Global markets remained in low volatility limbo but the Australian sharemarket dropped to test short term support as domestic austerity and slowing Chinese growth weighed on sentiment.

The S&P/ASX 200 index opened in the black but dropped to close 12.4 points, or 0.23 per cent, down at 5448.4 after Chinese officials knocked back hopes for stimulus measures.

On Friday spot iron ore dropped 0.9 per cent to $US102.70 a tonne and today Dalian iron ore futures lost another 0.5 per cent after Chinese President Xi Jinping said the nation needed to adapt to a "new normal" in the pace of economic growth and remain "cool-minded".

The Shanghai composite index was up 2 per cent at the close off the ASX on speculation authorities would ease trading and shareholding restrictions on foreign investors.

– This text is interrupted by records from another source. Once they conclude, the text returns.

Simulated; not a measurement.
{"formula": "NbCr4Sn", "space_group": "F-43m", "property": "electric field gradients and quadrupole couplings", "method": {"name": "r²SCAN", "program": "dft", "known_error": "In our tests on 74 crystals, 83 quadrupole couplings of various elements lay typically 10% from the measured ones, and within 25% four times in five, though small ones can be far off."}, "notes": ["The gradients are for atoms at rest. Vzz is the tensor's principal value of largest size. A coupling is the size of eQVzz/h, for the isotope's tabulated quadrupole moment Q (Stone, IAEA, INDC(NDS)-0833, 2021).", "Spin–orbit coupling is left out, which can move the gradients at and beside Sn. In our tests it moved some heavy elements' by next to nothing, and Bi's in Bi₂Se₃ by over half.", "The remaining notes are on the crystal's structure and ground state.", "r²SCAN puts the magnetic metals Cr, Fe and Co too low in energy beside many of their compounds, so one that has been made can seem unstable, most of all where that element is among its competing phases."], "structure": {"cell": {"a": 6.921}, "sites": [["Nb", "4a", 0, 0, 0], ["Cr", "16e", 0.6251, 0.6251, 0.6251], ["Sn", "4c", 0.25, 0.25, 0.25]], "relaxed_in": "r²SCAN", "starting_structure": "a calculated one from the Alexandria database"}, "values": {"sites": {"Nb": {"Vzz_1e21_V_per_m2": 0.0}, "Cr": {"Vzz_1e21_V_per_m2": -5.36, "asymmetry": 0.0, "Vzz_axis": "along ⟨111⟩", "isotope": "53Cr", "quadrupole_coupling_size_MHz": 19.4, "highest_NQR_line_MHz": 9.72}, "Sn": {"Vzz_1e21_V_per_m2": 0.0}}}, "ground_state": {"method": "r²SCAN", "program": "dft", "energy_above_hull_meV_per_atom": 272, "magnetic_order": "none"}, "notes_on_the_results": {"notes": ["Among the atoms of Cr, Vzz lies along 4 different directions.", "By Löwdin's projections, Cr's d orbitals hold 5.26 electrons, and dxy + dx²−y² − (dxz + dyz)/2 − dz² is −0.08, with z along the axis of Vzz. These counts move charge from anions to cations, so they compare only between sites with like neighbours, and to about 0.03 electron. A positive imbalance makes Vzz more positive, but uneven p orbitals, which aren't counted, often outweigh it."]}, "run_times": {"this_property": ["r²SCAN single point with electric field gradients, 2 runs (6 atoms): 24 s (13×13×13 k-mesh) and 38 s (17×17×17 k-mesh) on 4 vCPUs (Intel Xeon).", "r²SCAN single point (6 atoms, 10×10×10 k-mesh): 26 s on 4 vCPUs (Intel Xeon).", "Together these used 5.9 vCPU-minutes."]}}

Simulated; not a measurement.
{"formula": "Fr2SeBr4", "space_group": "I4/mmm", "property": "orbital make-up of the electronic states", "method": {"name": "r²SCAN+rVV10, with Löwdin's projections of the states", "program": "our DFT code", "known_error": "In our tests on 61 crystals, our DFT code and VASP agreed within 0.05 eV on a centre and 1 point on a share nine times in ten, but another choice of orbitals often changes a share by 10 to 60% of itself, and typically moves a centre by 0.1 eV, or by 0.3 for an early metal's d and 0.7 for a metal's p."}, "notes": ["Our DFT code projects the states on free atoms' orbitals, made orthogonal by Löwdin's method, and our own script averages over energy, so counts and shares are approximate.", "A shell's centre is the mean energy of the middle 80% of its filled states, over all its element's atoms, and its marks are the means around their 10% and 90% points. Its count includes its share of the bonds, so a formally empty shell has one too.", "Energies are from the valence-band top, and states are counted down to −17 eV. A shell may have gaps between its marks, so its centre is a mean and needn't be a level. Weight in a distant band can pull a mark far out, and the centre too.", "The shares of the highest filled and the lowest empty state are means over any states that are degenerate with them. Those within 0.3 eV can differ, since a flatter band nearby can outweigh that state.", "The rest of the states lies in shells that aren't named, such as most elements' outer s, or in no orbital, as between the atoms. Most metals' empty p shells aren't projected on, so their neighbours' counts and shares take in part of that weight.", "These states are calculated without spin–orbit coupling, which would split Br 4p and Se 4p.", "The remaining notes are on the crystal's structure and ground state.", "Nearly all the compounds of Fr from which the hull is built are copies of like elements' compounds, so a missing competing phase is likelier than usual.", "The gap of a halide in r²SCAN+rVV10 is typically 25 to 35% too narrow, by our tests."], "structure": {"cell": {"a": 7.776, "c": 10.009}, "sites": [["Fr", "4d", 0, 0.5, 0.25], ["Se", "2a", 0, 0, 0], ["Br", "8h", 0.2384, 0.2384, 0]], "relaxed_in": "r²SCAN+rVV10", "starting_structure": "a guess, made by putting other elements into another crystal's structure, with its cell estimated from like compounds, by learned potentials and a fit to DFT's volumes"}, "values": {"filled_shells": {"Se 4p": {"electrons_per_atom": 3.8, "centre_eV": -2.69, "lower_mark_eV": null, "upper_mark_eV": 0.0}, "Br 4p": {"electrons_per_atom": 5.5, "centre_eV": -1.86, "lower_mark_eV": -4.0, "upper_mark_eV": -1.0}}, "shares_within_0.3_eV_of_the_valence_band_top_percent": {"Se 4p": 61, "Br 4p": 37, "the rest": 2}, "shares_within_0.3_eV_of_the_conduction_band_bottom_percent": {"Se 4p": 50, "Br 4p": 40, "the rest": 10}, "shares_of_the_highest_filled_state_percent": {"Se 4p": 60, "Br 4p": 39, "the rest": 1}, "shares_of_the_lowest_empty_state_percent": {"Se 4p": 50, "Br 4p": 38, "the rest": 12}}, "ground_state": {"method": "r²SCAN+rVV10", "program": "our DFT code", "energy_above_hull_meV_per_atom": 65, "magnetic_order": "none"}, "notes_on_the_results": {"notes": ["Part of Se 4p lies far down, among the s bands, which pull its lower mark down to −6.4 eV, so that isn't given as a value."]}, "run_times": {"this_property": ["Our DFT code, r²SCAN+rVV10 single point with density of states (7 atoms, 5×5×5 k-mesh, 10×10×10 k-mesh for the density of states): 25 s on 16 vCPUs (Intel Xeon)."]}}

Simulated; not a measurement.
{"formula": "SrMg3Pd", "space_group": "P2_1/m", "property": "electric field gradients and quadrupole couplings", "method": {"name": "r²SCAN", "program": "our DFT code", "known_error": "In our tests on 74 crystals, 83 quadrupole couplings of various elements lay typically 10% from the measured ones, and within 25% four times in five, though small ones can be far off."}, "notes": ["The gradients are for atoms at rest. Vzz is the tensor's principal value of largest size. A coupling is the size of eQVzz/h, for the isotope's tabulated quadrupole moment Q (Stone, IAEA, INDC(NDS)-0833, 2021). A site's number counts its element's sites in the structure's order.", "The gradient at Pd is what is left of large parts that cancel. In our repeats of gradients over 0.3 × 10²¹ V/m² that passed our other checks, our DFT code's and VASP's sizes differed by over a quarter at 3 of 36 sites of Pd and 12 of 55 of Pt."], "caution": "Some of these results are doubtful; see the notes after them.", "structure": {"cell": {"a": 5.875, "b": 6.184, "c": 7.437, "beta": 112.92}, "sites": [["Sr", "2e", 0.0684, 0.25, 0.3735], ["Mg", "2e", 0.0406, 0.25, 0.8752], ["Mg", "4f", 0.4694, 0.5055, 0.2028], ["Pd", "2e", 0.6416, 0.25, 0.5325]], "relaxed_in": "r²SCAN", "starting_structure": "a calculated one from the Alexandria database"}, "values": {"sites": {"Sr": {"Vzz_1e21_V_per_m2": -3.54, "asymmetry": 0.65, "isotope": "87Sr", "quadrupole_coupling_size_MHz": 26.1, "highest_NQR_line_MHz": 4.19}, "Mg1": {"Vzz_1e21_V_per_m2": -1.28, "asymmetry": 0.02, "Vzz_axis": "towards a neighbouring Pd", "isotope": "25Mg", "quadrupole_coupling_size_MHz": 6.14, "highest_NQR_line_MHz": 1.84}, "Mg2": {"Vzz_1e21_V_per_m2": 0.75, "asymmetry": 0.22, "Vzz_axis": "at 79° to its shortest bond (to Pd)", "isotope": "25Mg", "quadrupole_coupling_size_MHz": 3.63, "highest_NQR_line_MHz": 1.08}, "Pd": {"Vzz_1e21_V_per_m2": 6.72, "asymmetry": 0.02, "isotope": "105Pd", "quadrupole_coupling_size_MHz": 107, "highest_NQR_line_MHz": 32.2}}}, "ground_state": {"method": "r²SCAN", "program": "our DFT code", "energy_above_hull_meV_per_atom": 57, "magnetic_order": "none"}, "notes_on_the_results": {"notes": ["At Sr and Pd, a coarser mesh of k-points may change the gradient by up to a quarter, or by 0.04 × 10²¹ V/m² where it is small."]}, "run_times": {"this_property": ["Our DFT code, r²SCAN single point with electric field gradients, 2 runs (10 atoms): 19 s (756 k-points) and 25 s (1,584 k-points) on 16 vCPUs (AMD EPYC)."]}}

In Tokyo the Nikki index was of 0.2 per cent after Japan's current account surplus shrank to a 30 year low and the trade deficit doubled following as 23 per cent rise in imports and 6 per cent increase in exports.

The Australian dollar was steady at US92.60¢ as the US dollar extended its rally again most major currencies.

Governmetn10-year yields rose 1.9 per cent to 3.84 per cent after global benchmark US 10-years rose 3 points to 2.63 per cent.

On Friday data showed US inventories rose 1.1 per cent in March, the fastest pace since October to undermine June-quarter forecasts, while German exports fell 1.8 per cent.

ANZ strategist Kerry Duce said despite the lift in developed economy momentum through 2013, activity continued to fall well short of closing still large developed economy output gaps and consumer and wage inflation should remain below trend.

"This environment will keep developed central banks on hold or provoke further action as inflation remains subdued, although a recovery in the industrial cycle could lift upstream prices towards end 2014," he said.

Gold recovered from an early dip to $US1283 an ounce and was trading unchanged at $US1290 an ounce while copper rose one per cent to $US680 a tonne.